By Hannan Adely, Patricia Alex and Nick Clunn, The Record (Hackensack N.J.) –

HACKENSACK, N.J. — Muslim leaders condemned the New York Police Department’s broad surveillance of their communities and institutions at a news conference in Newark on Friday morning, and later at a prayer service in Paterson — two cities where spying took place.

“It’s a complete betrayal of our community. As Americans, we have to look over our shoulders,” Nadia Kahf, executive director of the Council on American-Islamic Relations (CAIR), said at the news conference. “Rather than alienating us again, we need to work together.”

The criticisms added to a growing chorus that includes state and local officials and civil liberties groups who have criticized the NYPD’s spying operation as improper and unauthorized. But across the Hudson, Mayor Michael Bloomberg offered a strong defense of the Police Department operation during his weekly radio program, saying the NYPD acted within its legal rights to keep terrorism at bay.

The NYPD spied on and collected information about mosques, restaurants and worshipers in Muslim communities including Newark, according to reports and police documents obtained by The Associated Press. They also focused on the Omar Mosque in Paterson and kept track of Muslim students at Rutgers University.

Muslim leaders said the NYPD operations lacked probable cause and hinted at a possible civil rights lawsuit during the news conference.

“The safety of our county comes first, but not at the sacrifice of our civil liberties,” said Mohamed El Filali, outreach director for the Islamic Center of Passaic County in Paterson.

Kahf, a lawyer and mother of a Rutgers student, said officers weren’t chasing leads but spying on the basis of religion. She said New Jersey mosques actively cooperated with law enforcement in the wake of 9/11.

As part of the surveillance, the NYPD monitored student websites at Yale University, Rutgers, the University of Pennsylvania and 13 other Northeast colleges, according to the AP reports. Police did surveillance on students and professors, and infiltrated elements of campus life to gather intelligence on Muslims.

Mohamed Gadalla, a junior in Rutgers’ pre-med program, said news about the surveillance campaign “scares a lot of people.”

“To know that we were being spied on just because we’re Muslim is outrageous and unfair,” said Gadalla, of Franklin Lakes.

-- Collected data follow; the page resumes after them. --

1. MoLaN3 (R3c, No. 161): G0W0 from r2SCAN, before the exciton calculated G0W0 band gap without excitonic effects 1.92 eV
DFT results

[r2SCAN+rVV10] p(2×1)-O/Mo(110) (0.5 ML, threefold hollow), surface Mo atom (bonded to 2 O and 10 Mo, and to C of the adsorbate; 1.1 Å below the adsorbate-free surface's top heavy atom) beside intact adsorbed HfCp2Me2, areal coverage of 0.89 per square nanometer (remark: at best metastable, as a reacted form is lower): d_min(Mo–O) = 2.05 Å, longest Mo–O bond = 2.09 Å, length of the shortest molybdenum–molybdenum bond = 2.58 Å, d_max(Mo–Mo) = 3.18 Å, substrate–adsorbate bond distance d(Mo–C) = 2.57 Å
| formula | space group | case | method | remark | calculated band gap [eV] | measured |
|---|---|---|---|---|---|---|
| rhombohedral Ta6Al7 | R-3m, #166 | uniaxially strained by -3% along [11-20], zero transverse strain | r2SCAN | - | 0.00 | - |
| Ga2AlP3 | Cm | -1% biaxial strain in the (010) plane | WC | - | 1.31 | - |
| monoclinic SnSe2 (tin diselenide) | C2/c, #15 | - | LDA | doubtful: the gap is so narrow that the bands may be crossed or inverted | 0.10 | SnSe2 (P-3m1): band gap = 1.2 eV (300 K, optical absorption) |
| KYbBr3 | Pm-3m | - | r2SCAN+SOC | 4f levels left out | 4.51 | - |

compound	space group	system	method	remark	result	lab value
monoclinic niobium diarsenide (NbAs2)	No. 12	neutral native Nb interstitial (Nb_{i}), arsenic-rich, 36 atoms/cell	PET-OMat-S (machine-learned potential)	-	formation energy 2.89 eV	-
monoclinic SnGeSi4(0 1 0) slab	No. 8	hydrogen-terminated film, 8.0 Å thick	DFT-HSE06	-	electron affinity 3.20 eV	-
cubic ordered GaSb0.25P0.75	No. 215	-	DFT-PBEsol	-	volume 22.0 Å³/atom	-
orthorhombic InGa4As3Sb2	No. 44	-	PBE+D3(BJ)	-	calculated band gap 0.00 eV	-
TiWS2Se2	-	ultrathin sheet	DFT-r2SCAN	-	density of states within about 0.4 eV of the Fermi level 0.361 states/eV per atom	-
CaCo2Ge2	I4/mmm	-	DFT-PBE	-	formation energy -0.46 eV/atom	-
monoclinic YScAl2N4	No. 10	neutral Y monovacancy (V_{Y}), 32-atom supercell	DFT-PBEsol	doubtful: the moment doesn't fit the electron count, so bands are partly filled on this k-mesh	net spin moment of the cell 2.32 μB; largest spin moment on one atom 0.231 μB	-
trigonal BaCd2CSe	No. 156	neutral interstitial O atom (O_{i}), biaxial ε_∥ = -1%, (0001) plane in the ordered lattice's basis, cell size 30 atoms, μ_i at pure-element values	DFT-PBE	-	formation energy -2.81 eV	-
rhombohedral CdHgSSe	No. 160	neutral S monovacancy (V_{S}), relative to the pure elements, supercell of 28 atoms	DFT-PBEsol	-	formation energy 2.12 eV	-
cubic ordered In0.75Ga0.25Sb	No. 215	-	DFT-PBEsol	-	energy of mixing from InSb and GaSb in the F-43m structure 10.11 meV/atom	-
cubic yttrium dodecaboride (YB12)	No. 225	(0 0 1) surface, 11.2-Å-thick slab	DFT-PBEsol	-	work function 5.35 eV	YB12 (Fm-3m): work function = 4.59 eV (298 K)
lithium gallium sulfide (LiGaS2)	-	(11-20)-oriented film, thickness: approx. 8 Å, indexing: ordered cell, substitution: Te for outermost S	PBE0@PBE	-	electron affinity 3.39 eV	-
trigonal HfSSe	No. 164	neutral Se monovacancy (V_{Se}), 24-atom supercell	PBE0	doubtful: the moment doesn't fit the electron count, so bands are partly filled on this k-mesh	calculated widest gap near the Fermi level 0.449 eV; calculated gap between filled and empty levels 0.000 eV; net spin moment of the cell 1.5 μB; largest spin moment on one atom 0.205 μB	-
NaC	I41/acd	(110) surface, 4.8 Å film	DFT-PBEsol	-	mean distance to the nearest neighbour 1.874 Å; distance between the film's outermost nuclei 3.275 Å; shortest distance between two atoms 1.261 Å	-
Cu2NI	C2	(100) surface, 7.0 Å film	RPBE	-	calculated band gap 0.00 eV	-
ferroelectric orthorhombic hafnium dioxide(1 0 0) slab	-	10.4-Å-thick slab	HSE06@PBE	-	ionization potential 8.41 eV	-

Meanwhile, defenders of NYPD tactics noted that a key coordinator of the Sept. 11, 2001, attacks on the World Trade Center spent time organizing the plot in Newark. Two hijackers aboard planes that crashed into the Pentagon lived for two months in a rented apartment in Paterson.

NYPD officers also monitored Muslims at the Rutgers campus in New Brunswick. Lt. J.T. Miller, a spokesman for the New Brunswick police, said: “We’re not going to comment on any investigation by the NYPD or the CIA.” Jim Cahill, New Brunswick’s mayor, did not return several calls for comment.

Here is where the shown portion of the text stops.